What’s the protocol for using ray/rllib on an HPC?
I don’t need to have different workers spun up by the HPC talking to each other. Instead, I am just planning to run my script many times using resources requisitioned from the cluster. But each run should be a completely independent experiment each using say 8 CPU cores and a GPU.
It is my understanding that when slurm finds me the resources I ask for, that when I am in that setting and run a command it is as if that were a single computer. Is that incorrect?
I got the following error when logged directly into one of the GPU nodes and attempting to run code that works on a personal computer. Also note, that in the ray.init call I already have include_dashboard=False:
/fs01/home/aadharna/mapo/v2_rllib/c4_splitnet_shaped_selfplay.py:50: DeprecationWarning: The module `ray.air.callbacks.wandb` has been moved to `ray.air.integrations.wandb` and the old location will be deprecated soon. Please adjust your imports to point to the new location. Example: Do a global search and replace `ray.air.callbacks.wandb` with `ray.air.integrations.wandb`.
from ray.air.callbacks.wandb import WandbLoggerCallback
2023-08-23 16:55:23,137 ERROR services.py:1169 -- Failed to start the dashboard
2023-08-23 16:55:23,717 ERROR services.py:1194 -- Error should be written to 'dashboard.log' or 'dashboard.err'. We are printing the last 20 lines for you. See 'https://docs.ray.io/en/master/ray-observability/ray-logging.html#logging-directory-structure' to find where the log file is.

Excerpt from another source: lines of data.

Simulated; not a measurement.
{"formula": "LiAsSe2", "space_group": "Cc", "property": "Seebeck coefficient against doping and temperature", "of": {"carriers": "electrons"}, "method": {"name": "Boltzmann equation at a constant relaxation time, on r²SCAN's bands with spin–orbit coupling", "program": "The DFT code and BoltzTraP2 26.3.1", "known_error": "In our tests on 18 doped crystals with gaps under 1 eV in r²SCAN, it missed 76 measured coefficients by 24 μV/K in the median, and nine in ten by under 100."}, "notes": ["BoltzTraP2 interpolated the bands from 592 k-points that symmetry leaves distinct, and misses further points near the edges by about 1 meV.", "Each mass is that of one parabolic band with as many electrons and the same conductivity or Seebeck coefficient. Those are of the electrons alone, and count the undoped crystal's own among them.", "While one sign of carrier conducts, the coefficient depends on how the relaxation time changes with energy, and not on its length. The second set of values has scattering in proportion to the density of states, which in doped crystals missed measurements by more, nearly always falling short, and sometimes had the wrong sign.", "The highest power factor is sought among the dopings of 10¹⁷ to 10²¹ per cm³ that give the coefficient the carriers' own sign, and leave the Fermi level within 0.5 eV of the gap.", "Doping only moves the Fermi level in the static crystal's bands, which is crude at 10²¹ per cm³. Phonon drag and polarons are left out, and whether the crystal can be so doped or so heated isn't calculated."], "caution": "Some of these results are doubtful; see the notes after them.", "values": {"net_doping_per_cm3": [1e+18, 1e+19, 1e+20, 1e+21], "seebeck_coefficient_microvolt_per_K": {"300 K": [-510, -315, -136, -28], "600 K": [-590, -393, -199, -59], "900 K": [-470, -434, -243, -89]}, "seebeck_coefficient_with_scattering_by_density_of_states_microvolt_per_K": {"300 K": [-437, -250, -112, 15], "600 K": [-553, -357, -175, 0], "900 K": [-527, -401, -209, -24]}, "seebeck_coefficient_by_axis_microvolt_per_K": {"best conducting": {"300 K": [-511, -316, -137, -23], "600 K": [-591, -393, -199, -47], "900 K": [-509, -432, -239, -72]}, "second": {"300 K": [-513, -318, -138, -56], "600 K": [-594, -398, -205, -111], "900 K": [-351, -454, -270, -153]}, "third": {"300 K": [-469, -274, -95, -92], "600 K": [-548, -353, -165, -138], "900 K": [-28, -405, -243, -156]}}, "conductivity_over_relaxation_time_1e18_per_ohm_m_s": {"300 K": [0.077, 0.77, 7.5, 62], "600 K": [0.073, 0.73, 7.2, 61], "900 K": [0.12, 0.7, 6.9, 58]}, "conductivity_over_relaxation_time_by_axis_1e18_per_ohm_m_s": {"best conducting": {"300 K": [0.2, 2.0, 19, 160], "600 K": [0.19, 1.9, 18, 150], "900 K": [0.29, 1.8, 17, 140]}, "second": {"300 K": [0.028, 0.28, 2.7, 26], "600 K": [0.027, 0.27, 2.7, 29], "900 K": [0.052, 0.28, 2.7, 32]}, "third": {"300 K": [0.008, 0.077, 0.57, 3.0], "600 K": [0.0054, 0.053, 0.45, 3.9], "900 K": [0.012, 0.045, 0.41, 4.5]}}, "undoped_seebeck_coefficient_microvolt_per_K": {"600 K": -413, "900 K": -335}, "undoped_seebeck_coefficient_with_scattering_by_density_of_states_microvolt_per_K": {"600 K": -668, "900 K": -512}, "undoped_seebeck_coefficient_by_axis_microvolt_per_K": {"best conducting": {"600 K": -562, "900 K": -423}, "second": {"600 K": -22, "900 K": -100}, "third": {"600 K": 414, "900 K": 268}}, "undoped_conductivity_over_relaxation_time_1e18_per_ohm_m_s": {"600 K": 0.0025, "900 K": 0.083}, "undoped_conductivity_over_relaxation_time_by_axis_1e18_per_ohm_m_s": {"best conducting": {"600 K": 0.0058, "900 K": 0.2}, "second": {"600 K": 0.0013, "900 K": 0.042}, "third": {"600 K": 0.00045, "900 K": 0.012}}, "undoped_carriers_of_each_sign_per_cm3": {"600 K": 2.5e+16, "900 K": 9.3e+17}, "fermi_level_above_the_conduction_band_bottom_eV": {"300 K": [-0.08, -0.02, 0.06, 0.36], "600 K": [-0.22, -0.1, 0.03, 0.34], "900 K": [-0.35, -0.2, -0.01, 0.31]}, "conductivity_mass_in_electron_masses": {"300 K": [0.36, 0.37, 0.38, 0.45], "600 K": [0.38, 0.39, 0.39, 0.46], "900 K": [0.4, 0.4, 0.41, 0.48]}, "seebeck_mass_in_electron_masses": {"300 K": [1.1, 1.1, 1.1, 0.94], "600 K": [1.1, 1.1, 1.0, 1.0], "900 K": [1.0, 1.0, 0.99, 1.0]}, "highest_power_factor_over_relaxation_time_1e10_W_per_m_K2_s": {"300 K": 14, "600 K": 30, "900 K": 49}, "doping_at_that_power_factor_per_cm3": {"300 K": 8e+19, "600 K": 2e+20, "900 K": 3e+20}, "seebeck_coefficient_at_that_power_factor_microvolt_per_K": {"300 K": -150, "600 K": -162, "900 K": -152}, "gap_of_these_bands_eV": 0.88}, "structure": {"cell": {"a": 12.48, "b": 5.612, "c": 5.637, "beta": 112.72}, "sites": [["Li", "4a", 0, 0.2323, 0], ["As", "4a", 0.2155, 0.283, 0.6711], ["Se", "4a", 0.0136, 0.2634, 0.5193], ["Se", "4a", 0.2574, 0.2869, 0.2768]], "relaxed_in": "r²SCAN", "starting_structure": "a measured one from the Crystallography Open Database"}, "ground_state": {"method": "r²SCAN", "program": "dft", "energy_above_hull_meV_per_atom": 0, "magnetic_order": "none"}, "notes_on_the_results": {"notes": ["The undoped crystal's own electrons and holes change the coefficient by 10 μV/K or more up to 10¹⁸ per cm³ at 900 K, and the second set's often at heavier doping and lower temperature too. Those values hang on the gap, and on giving electrons and holes the same relaxation time. r²SCAN usually makes a gap too narrow. HSE06 gives these bands a gap of 1.21 eV.", "The bands have a gap of 0.88 eV, against a gap of 0.92 eV without spin–orbit coupling.", "Within 0.3 eV of their bottom, the conduction bands have minima at a point near k = (0, 0.53, 0) (2 valleys, in one spin–orbit branch) and at a point near k = (0, 0.53, 0) (2 valleys, in one spin–orbit branch, 0.02 eV higher). Here k is in the reciprocal axes of the conventional cell. Valleys with a barrier of under 15 meV between them count as one. Where the coupling parts the spins, a valley that is named for a point may lie beside it.", "The undoped values hang on the gap, and the coefficient above all on the assumption that electrons and holes have the same relaxation time. At 600 K they hold only for a perfect crystal, since a real one's defects can outnumber so few carriers. At 300 K the gap is too wide for the sums to give them.", "The values without an axis are for grains of all orientations side by side. In so low a symmetry the axes are the conductivity's principal ones, which are found anew at each doping and temperature. It can conduct under 5% as well along the third as it does at best, so the coefficient there is of little use, and a few carriers of the other sign can set it.", "The remaining notes are on the crystal's structure and ground state.", "Learned potentials relaxed some other structures of this formula and put them higher, and DFT didn't calculate them, so one may still be lower.", "At its size, the gap in r²SCAN is typically 20 to 40% too narrow, by our tests, and can be under half the real one."]}, "run_times": {"this_property": ["r²SCAN+SOC single point with band energies, 3 runs (8 atoms, 48 k-points): from 25 s (bands at 72 k-points) to 70 s (bands at 294 k-points) on 16 vCPUs (AMD EPYC), summing to 2.5 min.", "BoltzTraP2, band interpolation and Boltzmann transport (8 atoms, 18 bands, 592 irreducible k-points): 14 s on 4 vCPUs (AMD EPYC).", "BoltzTraP2, band interpolation and search for valleys (8 atoms, 18 bands, 592 irreducible k-points): 7 s on 4 vCPUs (AMD EPYC).", "Together these used 41 vCPU-minutes."]}}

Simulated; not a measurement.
{"material": "R-3m BaSiF₆(10-10) on Pm-3m Na₃OCl(100)", "family": "junctions of semiconductors and insulators", "design": {"substrate": "Na3OCl", "film": "BaSiF6", "fit": 1}, "method": "One abrupt interface between two stoichiometric slabs in vacuum, at 0 K, with the film strained to the substrate. Indices are on the axes of each space group's standard setting. Each crystal was relaxed beforehand in r²SCAN+rVV10 in VASP. The learned potential PET-MAD ranked its faces and endings, and with D3 chose the arrangement, and but for magnetic metals and some other magnets set the film's thinning and inner displacements and each slab's far face, which DFT holds as they are. r²SCAN+rVV10 in our DFT code (PAW, 480 eV, dipole correction) relaxed up to 6 Å on each side of the interface, and the same atoms of each slab alone, for up to three pairs of endings. The values are those of the pair with the highest work of separation less the cost of its two cuts, which is the potential's less what the bare slabs gain in DFT. Band edges are those of the unstrained bulk crystals in HSE06, plus any spin–orbit shift from r²SCAN in VASP, lined up by the atoms' potentials in each slab's middle, and followed to the interface along any field there.", "check_against_measurements": {"summary": "The valence offsets were compared with published measurements on 103 pairs, whatever face was measured, and the conduction offsets on 40, many of them derived from measured gaps. They were 0.91 and 0.93 eV off (root mean square). Half of the valence offsets were within 0.38 eV, but 19 missed 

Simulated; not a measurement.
{"formula": "Zn2MoO4(TeO3)", "space_group": "P2_1", "property": "infrared spectrum", "method": {"name": "r²SCAN, from the harmonic vibrations at Γ and the Born charges", "program": "dft", "known_error": "In our tests of r²SCAN on 200 measured infrared and Raman lines of 41 crystals, half of the frequencies were within 1.6% and nine in ten within 7%, soft ones worst, but no intensity was compared with a measurement."}, "notes": ["By symmetry, the optical modes are 32A + 31B, seen in both Raman and infrared spectra.", "Only a few kinds of bond are examined in naming a mode's motion, so it may also stretch others.", "The lines are at their harmonic, transverse frequencies. Stability away from Γ wasn't calculated. Intensities are areas, averaged over directions and for a mole of the formula as it's written. A relative one has the largest as 100. Brackets give the direction of the field that is absorbed. Only the main shares of the kinetic energy are given.", "The values leave out spin–orbit coupling.", "The remaining notes are on the crystal's structure and ground state.", "In a wide-gap oxide of Ti, V, Nb, Ta, Mo or W, the gap in r²SCAN is typically 0 to 15% below the measured edge of absorption, by our tests."], "caution": "Some of these results are doubtful; see the notes after them.", "values": {"infrared_active_lines": 63, "strongest_line_cm-1": 674, "its_intensity_km_per_mol": 1297, "total_intensity_km_per_mol": 7471, "highest_polar_longitudinal_frequency_cm-1": 942, "lines": [{"frequency_cm-1": 64, "symmetry": "B (⊥ b)", "relative_intensity": 0, "raman_active": true, "kinetic_energy": "O 33%, Mo 29%, Te 26%"}, {"frequency_cm-1": 77, "symmetry": "A (∥ b)", "relative_intensity": 0, "raman_active": true, "kinetic_energy": "Zn 38%, Mo 23%, O 21%"}, {"frequency_cm-1": 79, "symmetry": "A (∥ b)", "relative_intensity": 2, "raman_active": true, "kinetic_energy": "O 33%, Mo 32%, Te 21%"}, {"frequency_cm-1": 82, "symmetry": "B (⊥ b)", "relative_intensity": 2, "raman_active": true, "kinetic_energy": "O 47%, Mo 38%"}, {"frequency_cm-1": 85, "symmetry": "A (∥ b)", "relative_intensity": 0, "raman_active": true, "kinetic_energy": "Te 51%, O 25%, Zn 16%"}, {"frequency_cm-1": 87, "symmetry": "A (∥ b)", "relative_intensity": 0, "raman_active": true, "kinetic_energy": "Zn 39%, Te 27%, O 22%"}, {"frequency_cm-1": 101, "symmetry": "A (∥ b)", "relative_intensity": 0, "raman_active": true, "kinetic_energy": "O 57%, Zn 28%"}, {"frequency_cm-1": 103, "symmetry": "B (⊥ b)", "relative_intensity": 0, "raman_active": true, "kinetic_energy": "Zn 38%, O 33%, Te 24%"}, {"frequency_cm-1": 107, "symmetry": "A (∥ b)", "relative_intensity": 0, "raman_active": true, "kinetic_energy": "O 49%, Te 19%, Zn 18%"}, {"frequency_cm-1": 107, "symmetry": "B (⊥ b)", "relative_intensity": 2, "raman_active": true, "kinetic_energy": "O 39%, Zn 27%, Te 21%"}, {"frequency_cm-1": 116, "symmetry": "B (⊥ b)", "relative_intensity": 2, "raman_active": true, "kinetic_energy": "Zn 35%, O 34%, Te 26%"}, {"frequency_cm-1": 132, "symmetry": "A (∥ b)", "relative_intensity": 0, "raman_active": true, "kinetic_energy": "O 40%, Zn 40%"}, {"frequency_cm-1": 132, "symmetry": "B (⊥ b)", "relative_intensity": 7, "raman_active": true, "kinetic_energy": "Zn 48%, O 34%"}, {"frequency_cm-1": 136, "symmetry": "B (⊥ b)", "relative_intensity": 5, "raman_active": true, "kinetic_energy": "O 50%, Zn 41%"}, {"frequency_cm-1": 145, "symmetry": "A (∥ b)", "relative_intensity": 0, "raman_active": true, "kinetic_energy": "O 70%, Zn 19%"}, {"frequency_cm-1": 154, "symmetry": "A (∥ b)", "relative_intensity": 2, "raman_active": true, "kinetic_energy": "Zn 48%, O 33%, Mo 17%"}, {"frequency_cm-1": 155, "symmetry": "B (⊥ b)", "relative_intensity": 3, "raman_active": true, "kinetic_energy": "O 42%, Zn 29%, Te 23%"}, {"frequency_cm-1": 164, "symmetry": "A (∥ b)", "relative_intensity": 0, "raman_active": true, "kinetic_energy": "O 53%, Zn 36%"}, {"frequency_cm-1": 166, "symmetry": "B (⊥ b)", "relative_intensity": 5, "raman_active": true, "kinetic_energy": "O 66%, Zn 23%"}, {"frequency_cm-1": 170, "symmetry": "A (∥ b)", "relative_intensity": 0, "raman_active": true, "kinetic_energy": "Zn 39%, Te 32%, O 24%"}, {"frequency_cm-1": 177, "symmetry": "B (⊥ b)", "relative_intensity": 2, "raman_active": true, "kinetic_energy": "Zn 62%, Te 18%, O 17%"}, {"frequency_cm-1": 182, "symmetry": "A (∥ b)", "relative_intensity": 0, "raman_active": true, "kinetic_energy": "O 59%, Zn 30%"}, {"frequency_cm-1": 196, "symmetry": "B (⊥ b)", "relative_intensity": 4, "raman_active": true, "kinetic_energy": "Zn 58%, O 28%"}, {"frequency_cm-1": 198, "symmetry": "A (∥ b)", "relative_intensity": 5, "raman_active": true, "kinetic_energy": "Zn 57%, O 31%"}, {"frequency_cm-1": 204, "symmetry": "B (⊥ b)", "relative_intensity": 3, "raman_active": true, "kinetic_energy": "Zn 53%, O 31%"}, {"frequency_cm-1": 207, "symmetry": "A (∥ b)", "relative_intensity": 6, "raman_active": true, "kinetic_energy": "Zn 56%, O 37%"}, {"frequency_cm-1": 232, "symmetry": "B (⊥ b)", "relative_intensity": 2, "raman_active": true, "kinetic_energy": "O 62%, Zn 22%"}, {"frequency_cm-1": 260, "symmetry": "B (⊥ b)", "relative_intensity": 7, "raman_active": true, "kinetic_energy": "O 77%"}, {"frequency_cm-1": 262, "symmetry": "A (∥ b)", "relative_intensity": 0, "raman_active": true, "kinetic_energy": "O 53%, Zn 27%"}, {"frequency_cm-1": 277, "symmetry": "A (∥ b)", "relative_intensity": 3, "raman_active": true, "kinetic_energy": "O 62%, Zn 23%"}, {"frequency_cm-1": 283, "symmetry": "B (⊥ b)", "relative_intensity": 3, "raman_active": true, "kinetic_energy": "O 82%"}, {"frequency_cm-1": 287, "symmetry": "B (⊥ b)", "relative_intensity": 7, "raman_active": true, "kinetic_energy": "O 71%, Zn 16%"}, {"frequency_cm-1": 290, "symmetry": "A (∥ b)", "relative_intensity": 0, "raman_active": true, "kinetic_energy": "O 86%"}, {"frequency_cm-1": 308, "symmetry": "B (⊥ b)", "relative_intensity": 1, "raman_active": true, "kinetic_energy": "O 71%, Zn 18%"}, {"frequency_cm-1": 310, "symmetry": "A (∥ b)", "relative_intensity": 0, "raman_active": true, "kinetic_energy": "O 84%"}, {"frequency_cm-1": 319, "symmetry": "B (⊥ b)", "relative_intensity": 0, "raman_active": true, "kinetic_energy": "O 85%"}, {"frequency_cm-1": 327, "symmetry": "A (∥ b)", "relative_intensity": 0, "raman_active": true, "kinetic_energy": "O 87%"}, {"frequency_cm-1": 333, "symmetry": "A (∥ b)", "relative_intensity": 0, "raman_active": true, "kinetic_energy": "O 86%"}, {"frequency_cm-1": 336, "symmetry": "B (⊥ b)", "relative_intensity": 5, "raman_active": true, "kinetic_energy": "O 88%"}, {"frequency_cm-1": 341, "symmetry": "A (∥ b)", "relative_intensity": 4, "raman_active": true, "kinetic_energy": "O 90%"}, {"frequency_cm-1": 351, "symmetry": "B (⊥ b)", "relative_intensity": 0, "raman_active": true, "kinetic_energy": "O 95%"}, {"frequency_cm-1": 387, "symmetry": "A (∥ b)", "relative_intensity": 14, "raman_active": true, "kinetic_energy": "O 89%"}, {"frequency_cm-1": 395, "symmetry": "A (∥ b)", "relative_intensity": 10, "raman_active": true, "kinetic_energy": "O 84%"}, {"frequency_cm-1": 399, "symmetry": "B (⊥ b)", "relative_intensity": 0, "raman_active": true, "kinetic_energy": "O 85%"}, {"frequency_cm-1": 423, "symmetry": "B (⊥ b)", "relative_intensity": 5, "raman_active": true, "kinetic_energy": "O 86%"}, {"frequency_cm-1": 476, "symmetry": "B (⊥ b)", "relative_intensity": 7, "raman_active": true, "kinetic_energy": "O 94%"}, {"frequency_cm-1": 489, "symmetry": "A (∥ b)", "relative_intensity": 3, "raman_active": true, "kinetic_energy": "O 91%"}, {"frequency_cm-1": 511, "symmetry": "A (∥ b)", "relative_intensity": 0, "raman_active": true, "kinetic_energy": "O 91%"}, {"frequency_cm-1": 518, "symmetry": "B (⊥ b)", "relative_intensity": 49, "raman_active": true, "kinetic_energy": "O 85%"}, {"frequency_cm-1": 662, "symmetry": "A (∥ b)", "relative_intensity": 19, "raman_active": true, "kinetic_energy": "O 92%"}, {"frequency_cm-1": 674, "symmetry": "B (⊥ b)", "relative_intensity": 100, "raman_active": true, "kinetic_energy": "O 90%"}, {"frequency_cm-1": 690, "symmetry": "A (∥ b)", "relative_intensity": 8, "raman_active": true, "kinetic_energy": "O 91%"}, {"frequency_cm-1": 714, "symmetry": "B (⊥ b)", "relative_intensity": 15, "raman_active": true, "kinetic_energy": "O 91%"}, {"frequency_cm-1": 734, "symmetry": "B (⊥ b)", "relative_intensity": 38, "raman_active": true, "kinetic_energy": "O 90%"}, {"frequency_cm-1": 753, "symmetry": "A (∥ b)", "relative_intensity": 2, "raman_active": true, "kinetic_energy": "O 89%"}, {"frequency_cm-1": 779, "symmetry": "A (∥ b)", "relative_intensity": 4, "raman_active": true, "kinetic_energy": "O 85%", "motion": "stretches Mo–O"}, {"frequency_cm-1": 802, "symmetry": "B (⊥ b)", "relative_intensity": 41, "raman_active": true, "kinetic_energy": "O 83%", "motion": "stretches Mo–O"}, {"frequency_cm-1": 810, "symmetry": "A (∥ b)", "relative_intensity": 84, "raman_active": true, "kinetic_energy": "O 80%, Mo 20%", "motion": "stretches Mo–O"}, {"frequency_cm-1": 854, "symmetry": "B (⊥ b)", "relative_intensity": 70, "raman_active": true, "kinetic_energy": "O 82%, Mo 17%", "motion": "stretches Mo–O"}, {"frequency_cm-1": 863, "symmetry": "A (∥ b)", "relative_intensity": 3, "raman_active": true, "kinetic_energy": "O 84%, Mo 16%", "motion": "stretches Mo–O"}, {"frequency_cm-1": 908, "symmetry": "B (⊥ b)", "relative_intensity": 3, "raman_active": true, "kinetic_energy": "O 82%, Mo 18%", "motion": "stretches Mo–O"}, {"frequency_cm-1": 927, "symmetry": "B (⊥ b)", "relative_intensity": 9, "raman_active": true, "kinetic_energy": "O 97%", "motion": "stretches Mo–O"}, {"frequency_cm-1": 934, "symmetry": "A (∥ b)", "relative_intensity": 0, "raman_active": true, "kinetic_energy": "O 99%", "motion": "stretches Mo–O"}]}, "structure": {"cell": {"a": 5.163, "b": 8.43, "c": 7.267, "beta": 99.53}, "sites": [["Zn", "2a", 0.0233, 0, 0.2616], ["Zn", "2a", 0.4476, 0.176, 0.9859], ["Mo", "2a", 0.4227, 0.67, 0.4832], ["Te", "2a", 0.0141, 0.8886, 0.8574], ["O", "2a", 0.1882, 0.346, 0.954], ["O", "2a", 0.2057, 0.6972, 0.8689], ["O", "2a", 0.2212, 0.5204, 0.5522], ["O", "2a", 0.2454, 0.8484, 0.4473], ["O", "2a", 0.2522, 0.9891, 0.0487], ["O", "2a", 0.2872, 0.1935, 0.3453], ["O", "2a", 0.4966, 0.1096, 0.7337]], "relaxed_in": "r²SCAN", "starting_structure": "a measured one from the Crystallography Open Database"}, "ground_state": {"method": "r²SCAN", "program": "dft", "energy_above_hull_meV_per_atom": 0, "magnetic_order": "none"}, "notes_on_the_results": {"notes": ["The second strongest line, at 810 cm⁻¹, is 84% as strong as the strongest, so a small error could make them change places.", "The Born charges, as means over directions and each element's atoms, are 2.51 for Zn, 4.35 for Mo, 3.45 for Te and −1.83 for O. A line's dipole needn't follow from the mean Born charges, since their principal values run from 1.96 to 2.96 for Zn, from 2.58 to 4.49 for Te and from −4.58 to −0.69 for O."]}, "run_times": {"this_property": ["r²SCAN DFPT Γ-point phonons, permittivity and Born charges with their ground state (22 atoms, 36 k-points, further k-points of its own for the field's response): 92 s on 16 vCPUs (AMD EPYC)."]}}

2023-08-23 16:55:23,896 ERROR services.py:1238 --
The last 20 lines of /tmp/ray/session_2023-08-23_16-54-26_533740_24277/logs/dashboard.log (it contains the error message from the dashboard):
from opencensus.common.transports import sync
File "/h/aadharna/.local/lib/python3.9/site-packages/opencensus/common/transports/sync.py", line 16, in <module>
from opencensus.trace import execution_context
File "/h/aadharna/.local/lib/python3.9/site-packages/opencensus/trace/__init__.py", line 15, in <module>
from opencensus.trace.span import Span
File "/h/aadharna/.local/lib/python3.9/site-packages/opencensus/trace/span.py", line 32, in <module>
from opencensus.trace import status as status_module
File "/h/aadharna/.local/lib/python3.9/site-packages/opencensus/trace/status.py", line 15, in <module>
from google.rpc import code_pb2
File "/pkgs/anaconda39/lib/python3.9/site-packages/google/rpc/code_pb2.py", line 47, in <module>
_descriptor.EnumValueDescriptor(
File "/h/aadharna/condaenvs/pytorch2/google/protobuf/descriptor.py", line 796, in __new__
_message.Message._CheckCalledFromGeneratedFile()
TypeError: Descriptors cannot not be created directly.
If this call came from a _pb2.py file, your generated code is out of date and must be regenerated with protoc >= 3.19.0.
If you cannot immediately regenerate your protos, some other possible workarounds are:
1. Downgrade the protobuf package to 3.20.x or lower.
2. Set PROTOCOL_BUFFERS_PYTHON_IMPLEMENTATION=python (but this will use pure-Python parsing and will be much slower).
More information: https://developers.google.com/protocol-buffers/docs/news/2022-05-06#python-updates
2023-08-23 16:55:49,325 INFO worker.py:1553 -- Started a local Ray instance.
[2023-08-23 16:56:13,568 E 24277 6563] core_worker_process.cc:216: Failed to get the system config from raylet because it is dead. Worker will terminate. Status: GrpcUnavailable: RPC Error message: failed to connect to all addresses; RPC Error details: .Please see `raylet.out` for more details.